Your objective
Would you pull out every line of the material that contains the string "neutral"?

Records to process
----
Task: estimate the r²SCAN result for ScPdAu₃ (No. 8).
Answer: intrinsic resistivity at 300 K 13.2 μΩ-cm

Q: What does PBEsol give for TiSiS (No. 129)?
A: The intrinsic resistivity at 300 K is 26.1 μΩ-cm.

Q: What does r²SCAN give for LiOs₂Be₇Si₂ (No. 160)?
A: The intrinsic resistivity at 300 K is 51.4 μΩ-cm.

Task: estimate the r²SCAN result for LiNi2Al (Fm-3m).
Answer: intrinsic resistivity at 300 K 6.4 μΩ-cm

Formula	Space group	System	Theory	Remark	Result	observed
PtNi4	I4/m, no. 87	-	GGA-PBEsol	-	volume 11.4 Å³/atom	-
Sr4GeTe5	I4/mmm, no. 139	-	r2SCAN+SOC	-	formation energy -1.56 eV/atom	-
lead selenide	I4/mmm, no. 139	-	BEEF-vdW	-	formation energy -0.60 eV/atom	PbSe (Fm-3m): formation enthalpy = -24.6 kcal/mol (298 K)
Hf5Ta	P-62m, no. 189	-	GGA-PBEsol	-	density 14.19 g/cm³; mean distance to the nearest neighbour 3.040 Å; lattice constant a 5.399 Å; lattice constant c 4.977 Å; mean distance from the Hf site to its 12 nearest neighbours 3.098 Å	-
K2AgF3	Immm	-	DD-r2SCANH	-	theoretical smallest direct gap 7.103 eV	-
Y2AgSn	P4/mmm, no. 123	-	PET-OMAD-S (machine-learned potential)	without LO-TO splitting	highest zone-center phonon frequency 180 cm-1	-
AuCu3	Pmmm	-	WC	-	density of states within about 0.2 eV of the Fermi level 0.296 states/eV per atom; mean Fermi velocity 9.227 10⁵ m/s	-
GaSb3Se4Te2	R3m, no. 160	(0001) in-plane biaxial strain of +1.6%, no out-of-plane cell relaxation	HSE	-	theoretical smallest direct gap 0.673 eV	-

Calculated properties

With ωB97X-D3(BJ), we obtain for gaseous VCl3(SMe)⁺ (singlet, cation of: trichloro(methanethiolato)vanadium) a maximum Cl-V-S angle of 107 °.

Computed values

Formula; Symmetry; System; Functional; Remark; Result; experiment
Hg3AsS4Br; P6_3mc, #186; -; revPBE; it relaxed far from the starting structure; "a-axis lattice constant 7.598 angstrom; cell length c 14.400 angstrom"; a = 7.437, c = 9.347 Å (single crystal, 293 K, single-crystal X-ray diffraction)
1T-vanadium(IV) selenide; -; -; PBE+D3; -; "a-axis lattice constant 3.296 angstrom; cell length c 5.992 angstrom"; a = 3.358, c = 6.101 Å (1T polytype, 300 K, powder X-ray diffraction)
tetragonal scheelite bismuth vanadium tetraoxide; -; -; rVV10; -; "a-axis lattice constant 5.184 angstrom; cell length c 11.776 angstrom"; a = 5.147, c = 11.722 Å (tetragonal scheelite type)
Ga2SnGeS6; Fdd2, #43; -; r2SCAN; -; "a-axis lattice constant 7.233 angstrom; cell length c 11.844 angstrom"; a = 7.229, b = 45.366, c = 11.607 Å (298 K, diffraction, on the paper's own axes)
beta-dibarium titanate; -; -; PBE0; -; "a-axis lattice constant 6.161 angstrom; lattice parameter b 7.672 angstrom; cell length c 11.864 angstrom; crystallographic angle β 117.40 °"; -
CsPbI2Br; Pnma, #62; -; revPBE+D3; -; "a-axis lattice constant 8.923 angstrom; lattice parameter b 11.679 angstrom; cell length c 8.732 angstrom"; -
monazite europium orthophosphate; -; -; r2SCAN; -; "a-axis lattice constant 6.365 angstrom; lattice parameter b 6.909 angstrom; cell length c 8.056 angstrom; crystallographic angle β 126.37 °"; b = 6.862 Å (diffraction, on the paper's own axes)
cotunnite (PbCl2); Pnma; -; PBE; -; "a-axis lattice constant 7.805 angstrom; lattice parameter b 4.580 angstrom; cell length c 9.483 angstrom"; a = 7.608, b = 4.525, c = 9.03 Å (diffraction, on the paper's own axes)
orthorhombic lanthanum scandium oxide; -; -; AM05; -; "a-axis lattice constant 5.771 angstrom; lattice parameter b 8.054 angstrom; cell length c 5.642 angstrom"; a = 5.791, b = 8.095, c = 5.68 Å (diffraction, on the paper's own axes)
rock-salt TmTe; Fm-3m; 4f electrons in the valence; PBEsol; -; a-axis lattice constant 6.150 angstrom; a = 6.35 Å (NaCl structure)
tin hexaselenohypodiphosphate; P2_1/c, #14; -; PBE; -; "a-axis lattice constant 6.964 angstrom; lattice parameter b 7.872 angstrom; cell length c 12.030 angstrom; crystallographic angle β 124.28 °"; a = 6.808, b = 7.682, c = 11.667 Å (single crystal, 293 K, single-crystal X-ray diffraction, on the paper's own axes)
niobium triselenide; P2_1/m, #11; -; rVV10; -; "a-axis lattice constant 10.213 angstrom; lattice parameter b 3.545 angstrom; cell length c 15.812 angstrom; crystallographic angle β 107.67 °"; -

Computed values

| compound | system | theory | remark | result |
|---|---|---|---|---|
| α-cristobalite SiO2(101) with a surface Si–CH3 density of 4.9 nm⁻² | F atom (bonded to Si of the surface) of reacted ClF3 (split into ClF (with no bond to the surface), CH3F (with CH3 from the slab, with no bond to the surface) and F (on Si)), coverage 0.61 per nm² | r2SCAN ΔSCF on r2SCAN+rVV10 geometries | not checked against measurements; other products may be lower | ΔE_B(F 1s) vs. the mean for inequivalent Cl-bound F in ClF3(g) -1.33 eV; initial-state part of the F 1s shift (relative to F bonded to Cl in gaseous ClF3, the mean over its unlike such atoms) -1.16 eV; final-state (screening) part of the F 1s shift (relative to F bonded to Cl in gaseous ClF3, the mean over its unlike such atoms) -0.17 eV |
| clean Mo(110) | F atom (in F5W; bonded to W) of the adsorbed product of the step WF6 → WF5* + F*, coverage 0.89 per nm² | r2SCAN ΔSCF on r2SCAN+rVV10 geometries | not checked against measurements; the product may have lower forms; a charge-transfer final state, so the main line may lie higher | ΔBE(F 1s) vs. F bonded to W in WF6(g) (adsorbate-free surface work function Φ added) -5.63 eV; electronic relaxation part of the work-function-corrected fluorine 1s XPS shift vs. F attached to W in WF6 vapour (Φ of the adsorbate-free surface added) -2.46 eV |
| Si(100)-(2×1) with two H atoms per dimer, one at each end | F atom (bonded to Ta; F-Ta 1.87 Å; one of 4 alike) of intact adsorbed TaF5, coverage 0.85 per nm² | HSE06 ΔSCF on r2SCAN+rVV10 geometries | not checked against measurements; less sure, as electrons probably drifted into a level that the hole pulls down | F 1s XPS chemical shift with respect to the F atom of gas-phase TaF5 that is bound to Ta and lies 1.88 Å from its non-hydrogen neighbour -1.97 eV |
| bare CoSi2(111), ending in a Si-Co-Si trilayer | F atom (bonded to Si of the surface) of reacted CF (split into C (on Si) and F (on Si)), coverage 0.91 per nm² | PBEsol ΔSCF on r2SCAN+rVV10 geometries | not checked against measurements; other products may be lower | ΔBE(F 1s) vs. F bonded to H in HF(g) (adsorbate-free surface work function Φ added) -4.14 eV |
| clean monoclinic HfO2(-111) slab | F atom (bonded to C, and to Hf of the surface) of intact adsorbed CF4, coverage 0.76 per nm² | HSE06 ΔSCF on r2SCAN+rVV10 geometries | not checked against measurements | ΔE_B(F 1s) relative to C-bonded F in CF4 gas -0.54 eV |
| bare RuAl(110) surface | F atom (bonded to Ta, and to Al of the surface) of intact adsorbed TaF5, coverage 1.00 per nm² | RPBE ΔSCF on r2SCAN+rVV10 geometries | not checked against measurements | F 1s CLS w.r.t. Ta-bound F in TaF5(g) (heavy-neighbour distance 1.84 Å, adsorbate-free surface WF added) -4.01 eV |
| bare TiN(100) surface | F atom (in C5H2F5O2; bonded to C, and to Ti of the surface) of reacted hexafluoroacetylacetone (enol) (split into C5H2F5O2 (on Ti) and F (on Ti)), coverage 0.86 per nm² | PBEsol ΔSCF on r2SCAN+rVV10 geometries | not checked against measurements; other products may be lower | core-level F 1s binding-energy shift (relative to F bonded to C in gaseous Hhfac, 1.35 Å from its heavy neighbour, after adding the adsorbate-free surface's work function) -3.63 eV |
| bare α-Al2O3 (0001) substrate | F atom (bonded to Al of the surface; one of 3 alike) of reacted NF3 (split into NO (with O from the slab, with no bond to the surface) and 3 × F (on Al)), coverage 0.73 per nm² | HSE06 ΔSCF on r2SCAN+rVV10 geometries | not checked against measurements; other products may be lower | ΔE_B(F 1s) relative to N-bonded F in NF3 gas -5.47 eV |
----
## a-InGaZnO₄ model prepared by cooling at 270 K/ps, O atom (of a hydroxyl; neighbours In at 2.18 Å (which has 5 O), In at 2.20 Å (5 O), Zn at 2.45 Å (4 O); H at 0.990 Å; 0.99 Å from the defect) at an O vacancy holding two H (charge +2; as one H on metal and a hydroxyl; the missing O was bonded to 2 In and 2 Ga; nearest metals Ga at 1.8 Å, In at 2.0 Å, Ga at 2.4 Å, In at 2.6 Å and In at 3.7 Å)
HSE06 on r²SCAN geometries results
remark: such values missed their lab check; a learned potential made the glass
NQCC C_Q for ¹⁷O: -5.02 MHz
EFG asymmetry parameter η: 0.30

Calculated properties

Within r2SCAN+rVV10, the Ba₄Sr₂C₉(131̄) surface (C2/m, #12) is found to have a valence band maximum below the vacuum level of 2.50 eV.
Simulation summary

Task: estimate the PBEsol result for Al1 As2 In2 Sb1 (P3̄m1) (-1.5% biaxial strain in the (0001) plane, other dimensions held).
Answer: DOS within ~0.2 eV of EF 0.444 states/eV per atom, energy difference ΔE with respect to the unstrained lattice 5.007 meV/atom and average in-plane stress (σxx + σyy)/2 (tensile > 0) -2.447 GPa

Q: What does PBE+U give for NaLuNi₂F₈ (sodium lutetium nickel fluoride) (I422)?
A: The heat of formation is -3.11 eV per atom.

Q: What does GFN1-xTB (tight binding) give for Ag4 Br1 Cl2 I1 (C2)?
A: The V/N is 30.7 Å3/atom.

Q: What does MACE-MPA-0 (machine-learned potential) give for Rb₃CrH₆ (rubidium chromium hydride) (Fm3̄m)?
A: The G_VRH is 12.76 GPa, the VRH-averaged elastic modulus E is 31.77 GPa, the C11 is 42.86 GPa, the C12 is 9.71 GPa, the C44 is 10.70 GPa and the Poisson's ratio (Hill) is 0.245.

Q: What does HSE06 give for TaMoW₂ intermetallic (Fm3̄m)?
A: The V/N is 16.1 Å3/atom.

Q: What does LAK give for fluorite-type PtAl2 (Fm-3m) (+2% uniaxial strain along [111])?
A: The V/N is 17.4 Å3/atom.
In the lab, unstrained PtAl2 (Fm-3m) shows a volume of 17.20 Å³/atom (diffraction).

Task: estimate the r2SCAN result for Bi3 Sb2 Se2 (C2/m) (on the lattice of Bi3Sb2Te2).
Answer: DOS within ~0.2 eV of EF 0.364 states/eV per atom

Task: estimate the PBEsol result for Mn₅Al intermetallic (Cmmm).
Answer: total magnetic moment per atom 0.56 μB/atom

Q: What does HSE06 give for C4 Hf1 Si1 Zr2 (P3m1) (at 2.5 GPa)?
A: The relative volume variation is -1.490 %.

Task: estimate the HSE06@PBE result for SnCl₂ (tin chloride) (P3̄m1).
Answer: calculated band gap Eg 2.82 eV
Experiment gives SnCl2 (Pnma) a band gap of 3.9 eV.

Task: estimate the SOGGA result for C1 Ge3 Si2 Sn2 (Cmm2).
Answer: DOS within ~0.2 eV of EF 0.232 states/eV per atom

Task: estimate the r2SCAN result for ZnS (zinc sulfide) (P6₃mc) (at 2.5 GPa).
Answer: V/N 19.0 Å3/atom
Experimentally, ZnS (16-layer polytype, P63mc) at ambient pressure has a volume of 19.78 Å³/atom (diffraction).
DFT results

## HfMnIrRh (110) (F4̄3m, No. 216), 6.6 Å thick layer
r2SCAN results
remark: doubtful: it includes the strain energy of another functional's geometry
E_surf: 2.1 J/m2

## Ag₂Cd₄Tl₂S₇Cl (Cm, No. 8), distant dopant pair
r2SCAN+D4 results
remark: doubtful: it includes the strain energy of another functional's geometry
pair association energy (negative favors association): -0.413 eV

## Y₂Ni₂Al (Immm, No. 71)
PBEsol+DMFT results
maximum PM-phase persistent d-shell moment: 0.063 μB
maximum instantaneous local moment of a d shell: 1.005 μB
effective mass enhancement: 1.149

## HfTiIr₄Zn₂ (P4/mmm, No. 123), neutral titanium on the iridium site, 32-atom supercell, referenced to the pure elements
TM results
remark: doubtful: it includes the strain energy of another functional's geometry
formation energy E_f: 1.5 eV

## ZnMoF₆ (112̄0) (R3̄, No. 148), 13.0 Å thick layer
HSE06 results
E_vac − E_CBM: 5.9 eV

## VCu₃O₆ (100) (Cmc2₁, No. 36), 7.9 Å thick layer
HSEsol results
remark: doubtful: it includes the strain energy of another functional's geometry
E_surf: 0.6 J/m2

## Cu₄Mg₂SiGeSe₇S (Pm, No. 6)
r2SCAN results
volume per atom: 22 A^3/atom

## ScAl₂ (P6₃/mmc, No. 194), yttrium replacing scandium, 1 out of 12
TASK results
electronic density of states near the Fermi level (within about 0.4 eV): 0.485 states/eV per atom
----
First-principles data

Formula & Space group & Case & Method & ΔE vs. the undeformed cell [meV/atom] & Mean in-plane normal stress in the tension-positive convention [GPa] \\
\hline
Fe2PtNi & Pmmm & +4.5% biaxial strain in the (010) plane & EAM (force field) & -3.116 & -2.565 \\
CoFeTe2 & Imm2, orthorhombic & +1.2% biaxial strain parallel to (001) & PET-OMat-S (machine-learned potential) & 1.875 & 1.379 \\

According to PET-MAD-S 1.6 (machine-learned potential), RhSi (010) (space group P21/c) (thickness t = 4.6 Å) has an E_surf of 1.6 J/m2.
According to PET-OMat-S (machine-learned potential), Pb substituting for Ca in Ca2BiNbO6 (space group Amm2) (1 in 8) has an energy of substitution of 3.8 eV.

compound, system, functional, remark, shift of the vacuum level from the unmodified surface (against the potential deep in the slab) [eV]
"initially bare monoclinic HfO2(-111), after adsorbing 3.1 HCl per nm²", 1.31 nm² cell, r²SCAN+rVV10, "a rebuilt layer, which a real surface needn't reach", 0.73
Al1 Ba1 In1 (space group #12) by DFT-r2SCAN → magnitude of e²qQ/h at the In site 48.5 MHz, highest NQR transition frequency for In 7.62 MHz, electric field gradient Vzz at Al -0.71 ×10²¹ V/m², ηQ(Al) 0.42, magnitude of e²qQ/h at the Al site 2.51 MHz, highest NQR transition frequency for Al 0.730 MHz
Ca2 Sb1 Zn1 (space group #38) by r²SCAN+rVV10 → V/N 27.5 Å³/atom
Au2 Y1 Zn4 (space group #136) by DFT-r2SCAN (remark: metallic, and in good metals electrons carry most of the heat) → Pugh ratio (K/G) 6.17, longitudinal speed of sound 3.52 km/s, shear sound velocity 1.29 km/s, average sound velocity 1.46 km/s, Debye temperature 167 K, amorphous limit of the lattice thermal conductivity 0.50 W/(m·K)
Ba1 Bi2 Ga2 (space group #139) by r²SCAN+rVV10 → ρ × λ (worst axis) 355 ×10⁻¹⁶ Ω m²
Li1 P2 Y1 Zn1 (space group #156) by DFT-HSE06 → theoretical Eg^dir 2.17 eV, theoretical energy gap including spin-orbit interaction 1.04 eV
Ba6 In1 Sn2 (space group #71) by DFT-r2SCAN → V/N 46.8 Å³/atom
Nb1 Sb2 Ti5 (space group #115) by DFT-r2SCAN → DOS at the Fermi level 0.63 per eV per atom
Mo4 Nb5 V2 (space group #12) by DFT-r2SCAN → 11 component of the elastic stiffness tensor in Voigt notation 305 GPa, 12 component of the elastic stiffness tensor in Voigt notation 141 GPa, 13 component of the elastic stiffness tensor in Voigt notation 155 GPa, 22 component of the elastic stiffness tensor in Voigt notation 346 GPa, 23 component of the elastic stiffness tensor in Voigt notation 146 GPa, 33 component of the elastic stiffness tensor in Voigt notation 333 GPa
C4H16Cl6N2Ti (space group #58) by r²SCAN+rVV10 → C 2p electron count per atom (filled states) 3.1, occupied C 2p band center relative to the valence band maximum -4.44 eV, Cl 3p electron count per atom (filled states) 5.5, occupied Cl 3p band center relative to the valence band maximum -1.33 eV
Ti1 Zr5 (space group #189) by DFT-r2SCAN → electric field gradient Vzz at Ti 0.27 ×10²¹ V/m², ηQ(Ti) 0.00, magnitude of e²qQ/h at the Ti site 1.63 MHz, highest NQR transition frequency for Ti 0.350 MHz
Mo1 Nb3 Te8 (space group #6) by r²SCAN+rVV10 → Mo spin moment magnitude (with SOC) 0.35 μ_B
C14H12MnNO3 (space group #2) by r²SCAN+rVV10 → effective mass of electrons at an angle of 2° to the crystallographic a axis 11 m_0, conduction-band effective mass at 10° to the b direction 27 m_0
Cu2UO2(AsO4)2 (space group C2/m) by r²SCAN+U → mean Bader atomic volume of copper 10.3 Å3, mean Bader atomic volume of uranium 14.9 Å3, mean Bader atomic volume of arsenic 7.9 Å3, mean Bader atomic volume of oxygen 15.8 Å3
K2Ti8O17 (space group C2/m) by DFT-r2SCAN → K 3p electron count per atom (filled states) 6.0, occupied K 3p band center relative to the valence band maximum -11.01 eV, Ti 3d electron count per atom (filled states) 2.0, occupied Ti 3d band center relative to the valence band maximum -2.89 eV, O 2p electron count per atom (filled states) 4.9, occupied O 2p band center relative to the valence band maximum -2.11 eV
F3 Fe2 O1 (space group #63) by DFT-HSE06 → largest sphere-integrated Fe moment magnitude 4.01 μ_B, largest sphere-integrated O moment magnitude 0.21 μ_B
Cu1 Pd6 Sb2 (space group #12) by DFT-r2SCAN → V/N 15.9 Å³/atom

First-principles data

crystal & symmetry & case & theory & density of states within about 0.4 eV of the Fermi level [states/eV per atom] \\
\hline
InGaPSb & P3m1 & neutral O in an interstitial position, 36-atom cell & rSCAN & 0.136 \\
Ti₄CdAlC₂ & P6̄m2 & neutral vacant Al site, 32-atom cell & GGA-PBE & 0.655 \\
----
Output for this exercise
## HfTiIr₄Zn₂ (P4/mmm, No. 123), neutral titanium on the iridium site, 32-atom supercell, referenced to the pure elements
InGaPSb & P3m1 & neutral O in an interstitial position, 36-atom cell & rSCAN & 0.136 \\
Ti₄CdAlC₂ & P6̄m2 & neutral vacant Al site, 32-atom cell & GGA-PBE & 0.655 \\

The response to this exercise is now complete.